When you accelerate from 1 to 2 MPH, the rocket exhaust expelled during this event has a final absolute velocity of 1998.5 MPH, and less kinetic energy than the first batch of exhaust did; this missing kinetic energy has been given to the vehicle instead, providing the extra energy needed to get from 1 to 2 MPH that you didn’t need when accelerating from 0 to 1 MPH.

Yes, that was my point. Energy and force are different things. They’re related, yes, in that force is (or in general can be) a component of energy, but they’re different quantities.

Some of the confusion arises from the casual usage of both “force” and “energy” to mean “effort,” as in, “it takes a lot of effort/energy/force to push this wheelbarrow across the lawn.” However, the technical definitions of "force " and “energy” are precise and differentiated, and when one frames a technical question like Baal Houtham’s, the answer depends on the definitions.
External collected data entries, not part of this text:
Calculated properties

We ran Stillinger-Weber (force field) on Cd2Hg2STe3 (space group R3m) and found that its shear modulus (Hill average) is 19.12 GPa, its Young's modulus (Hill average) is 50.54 GPa, its elastic constant C11 is 76.06 GPa, its elastic constant C12 is 35.70 GPa, its elastic constant C13 is 31.31 GPa and its elastic constant C33 is 77.03 GPa.

When Ti2Cu3Ga (space group Cmmm) is calculated with r2SCAN (remark: doubtful), the shear modulus (Hill average) is 46.70 GPa, the Young's modulus (Hill average) is 125.4 GPa, the Poisson's ratio (Hill average) is 0.343, the longitudinal speed of sound in a polycrystal is 5.252 km/s, the transverse speed of sound in a polycrystal is 2.567 km/s and the elastic Debye temperature is 357.0 K.

We ran CHGNet 0.3.0+D3(BJ) (machine-learned potential) on GaVO4 (gallium vanadate) (space group C2/m) and found that its shear modulus (Hill average) is 38.39 GPa, its Young's modulus (Hill average) is 103.6 GPa, its Poisson's ratio (Hill average) is 0.349, its longitudinal speed of sound in a polycrystal is 6.140 km/s, its transverse speed of sound in a polycrystal is 2.957 km/s and its elastic Debye temperature is 436.7 K.

When MgHg2S3 (space group Cc) is calculated with PET-OMat-S (machine-learned potential), the shear modulus (Hill average) is 17.71 GPa, the Young's modulus (Hill average) is 47.62 GPa, the highest zone-centre vibration of the computed cell is 331.1 cm⁻¹, the energy relative to the Imm2 order is 0.072 meV/atom, the Poisson's ratio (Hill average) is 0.344 and the longitudinal speed of sound in a polycrystal is 3.634 km/s.

We ran PET-MAD-S 1.6 (machine-learned potential) on AgS (space group C2/c) and found that its shear modulus (Hill average) is 14.14 GPa, its Young's modulus (Hill average) is 38.28 GPa, its Poisson's ratio (Hill average) is 0.353, its longitudinal speed of sound in a polycrystal is 3.319 km/s, its transverse speed of sound in a polycrystal is 1.581 km/s and its elastic Debye temperature is 193.4 K.

When BaScTi2O6 (space group P4/mmm) is calculated with MACE-MPA-0 (machine-learned potential), the shear modulus (Hill average) is 56.25 GPa, the Young's modulus (Hill average) is 152.6 GPa, the elastic constant C11 is 278.6 GPa, the elastic constant C12 is 151.2 GPa, the elastic constant C13 is 104.2 GPa and the elastic constant C33 is 319.6 GPa.

We ran PET-OMat-S (machine-learned potential) on RuPtPdNi5 (space group P4/mmm) and found that its shear modulus (Hill average) is 82.50 GPa, its Young's modulus (Hill average) is 216.1 GPa, its elastic constant C11 is 263.1 GPa, its elastic constant C12 is 157.9 GPa, its elastic constant C13 is 154.5 GPa and its elastic constant C33 is 244.9 GPa.

When ScRhSn (space group Pnma) is calculated with MACE-MPA-0 (machine-learned potential), the shear modulus (Hill average) is 29.04 GPa, the Young's modulus (Hill average) is 79.87 GPa, the Poisson's ratio (Hill average) is 0.375, the longitudinal speed of sound in a polycrystal is 4.406 km/s, the transverse speed of sound in a polycrystal is 1.970 km/s and the elastic Debye temperature is 244.9 K.

When Zn2HfSe4 (space group I-42m) is calculated with SevenNet-0 (machine-learned potential), the shear modulus (Hill average) is 12.78 GPa, the Young's modulus (Hill average) is 33.31 GPa, the elastic constant C11 is 37.00 GPa, the elastic constant C12 is 22.53 GPa, the elastic constant C13 is 22.96 GPa and the elastic constant C33 is 43.63 GPa.

When YTaO4 (yttrium tantalate) (space group Cmc2_1) is calculated with SevenNet-l3i5 (machine-learned potential), the shear modulus (Hill average) is 63.50 GPa, the Young's modulus (Hill average) is 158.7 GPa, the Poisson's ratio (Hill average) is 0.249, the longitudinal speed of sound in a polycrystal is 5.297 km/s, the transverse speed of sound in a polycrystal is 3.062 km/s and the elastic Debye temperature is 423.5 K. In the lab, YTaO4 (P2/c) shows a Young's modulus of 182 GPa (film, nanoindentation).

We ran SevenNet-l3i5 (machine-learned potential) on LaAuSi (space group P6_3mc) (remark: doubtful) and found that its shear modulus (Hill average) is 30.23 GPa, its Young's modulus (Hill average) is 80.83 GPa, its elastic constant C11 is 143.5 GPa, its elastic constant C12 is 81.11 GPa, its elastic constant C13 is 56.38 GPa and its elastic constant C33 is 96.14 GPa.

When ordered Ga0.4Al0.6As (space group Cm) is calculated with PET-OMAD-S (machine-learned potential), the shear modulus (Hill average) is 36.45 GPa, the Young's modulus (Hill average) is 92.29 GPa, the Poisson's ratio (Hill average) is 0.266, the Vickers hardness (empirical estimate) is 5.504 GPa, the longitudinal speed of sound in a polycrystal is 5.141 km/s and the transverse speed of sound in a polycrystal is 2.903 km/s.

Within B3LYP, Al₄In₂P₃As₃ in Cm, No. 8 (remark: doubtful: it includes the strain energy of another functional's geometry) is found to have a mixing energy relative to In₂PAs and Al₂PAs in the Cm structure of 20.47 meV atom⁻¹.
Al5InP3As3 in Cm was studied in PBEsol (remark: doubtful: it includes the strain energy of another functional's geometry), where its mixing energy relative to In₂PAs and Al₂PAs in the Cm structure equals 7.017 meV atom⁻¹.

Formula	Space group	lab value	Functional	Remark	Result
ZnCl2	No. 166	ZnCl2 (P21/c): volume 25.10 Å³/atom (diffraction)	rev-vdW-DF2	-	average volume per atom 21.2 A^3/atom
Ga3AlAsP2Sb	Aem2	-	LDA	doubtful	hole effective mass mh* harmonically averaged over directions 0.288 m_e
Calculated properties

| Formula | Method | Remark | Largest interstitial void radius, measured to the nearest nucleus [Å] |
|---|---|---|---|
| Σ51(551)[1-10] symmetric tilt GB in fcc Ir | r²SCAN | - | 2.08 |
| Ru (hcp) bicrystal with a (50-51) symmetric tilt boundary, rotation axis [1-210] | r²SCAN | - | 2.18 |
| Σ3 (22-1)/(001)[1-10] asymmetric tilt grain boundary in L12 Al3Sc | r²SCAN | - | 2.38 |
| Σ75 (7-51)[11-2] symmetric tilt grain boundary in CsCl-type RuAl | r²SCAN | may depend on the cell's size | 2.27 |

Calculated properties

interstitially incorporated O$_{2}$ molecule in underdense amorphous InGaZnO$_{4}$ (density 5.24 g cm⁻³), charge -1, as a superoxide ion, with O bonded to Ga at 2.06 Å, Zn at 2.22 Å, and O bonded to In at 2.36 Å by DFT-r2SCAN (remark: a learned potential made the glass) => d_O–O 1.330 Å, highest defect-mode frequency in the harmonic, fixed-host approximation 1132 cm⁻¹, mean QTAIM charge of those O atoms -0.39 e
peroxide defect (q = +2) formed by hole self-trapping in amorphous In-Zn oxide with In:Zn = 1:3, charge +2, as a peroxide ion, with O bonded to Zn at 2.01 Å, Zn at 2.11 Å, In at 2.31 Å, and O bonded to Zn at 2.01 Å, In at 2.35 Å by DFT-r2SCAN (remark: a learned potential made the glass) => d_O–O 1.498 Å, highest defect-mode frequency in the harmonic, fixed-host approximation 823 cm⁻¹, mean QTAIM charge of those O atoms -0.72 e
molecular O$_{2}$ at an interstitial site in a-In-Ga-O (In:Ga atomic ratio 1:1), charge -2, as a peroxide ion, with O bonded to Ga at 1.93 Å, Ga at 1.95 Å, and O bonded to Ga at 1.99 Å, In at 2.33 Å by DFT-r2SCAN (remark: a learned potential made the glass) => d_O–O 1.454 Å, highest defect-mode frequency in the harmonic, fixed-host approximation 932 cm⁻¹, mean QTAIM charge of those O atoms -0.70 e
molecular O$_{2}$ at an interstitial site in a-In-Ga-O (In:Ga atomic ratio 2:1), charge -2, as a peroxide ion, with O bonded to Ga at 2.02 Å, Ga at 2.17 Å, In at 2.42 Å, and O bonded to In at 2.22 Å, In at 2.22 Å by DFT-r2SCAN (remark: a learned potential made the glass) => d_O–O 1.477 Å, highest defect-mode frequency in the harmonic, fixed-host approximation 882 cm⁻¹, mean QTAIM charge of those O atoms -0.71 e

Ok, thanks all… ignorance fought!

zut: As I read the OP, I figured what he meant was would it take the same amount of work/effort to push the wheelbarrow to 1-2 mph, that it took to push it from 0-1 mph. Alas, I see I’m in over my head!

creeps away

35 years ago my job in this Iron Ore Mine.
At one time I was a “Car Rider”. the job was to spott empty 70 ton ore cars under the loading pocket and then ride them down the track coupling them together to make a train.
To start the cars moving, loaded or empty, it was the most common practice to push from between 2 cars with back against one and one leg pushing the other. This worked 90% of the time. (there was a slight down slope)
When that didn’t work, we used a teaser (pinch bar) to get the car moving.
Just like with a wheelbarrow, you just put your back into it.:wink:

I think this question is much trickier than just referring to behavior in the limit. I think you have to account for the kinetic energy in the rockets and their remaining fuel and, significantly, their exhausts (which are clouds with distributed kinetic energies).

Otherwise you can have this funny situation where you buy two identical rockets with ten hour motors, and attach each to a winch, and start both rockets with the winch brakes off. After a minute you adjust one of the winch brakes so that that its force exactly counters the rocket thrust. After a second minute you adjust the other winch brake so that that one counters its rocket thrust. The second rocket accelerated for twice as long and is now going twice as fast as the first. Now you have very nearly ten hours to wait, during which the second rocket appears to be doing twice as much work as the first one.

The old WWI four stacker destroyers had four fire rooms. With two of them in operation they could make 26 knots. Bringing the other two on line would get them up to 32 knots. So basically 100% more power gave 23% more speed.

Wait, I was always taught that there was no absolute frame of reference from which to measure speed (obviously, we’re talking vacuum, yada, yada, here). So, bearing that in mind, I would have thought that in that vacuum, the speed of the rocket + cube wouldn’t matter - going from X to X+1 mph is the same thing. And, yeah, forget about rocket fuel and weight and all that.

ETA, in the wheelbarrow case, you also have to move yourself faster pushing it at 2 mph, which requires some energy.

It doesn’t just appear to be doing twice as much work, it actually is doing twice as much work. As stated in my earlier post, a rocket engine is more efficient at higher speeds.

Thrust x speed = power delivered to vehicle. Rocket provides constant thrust; if it’s moving at higher speed, it’s delivering more power to the vehicle.

In your scenario, that second winch brake will heat up twice as quickly as the first winch brake.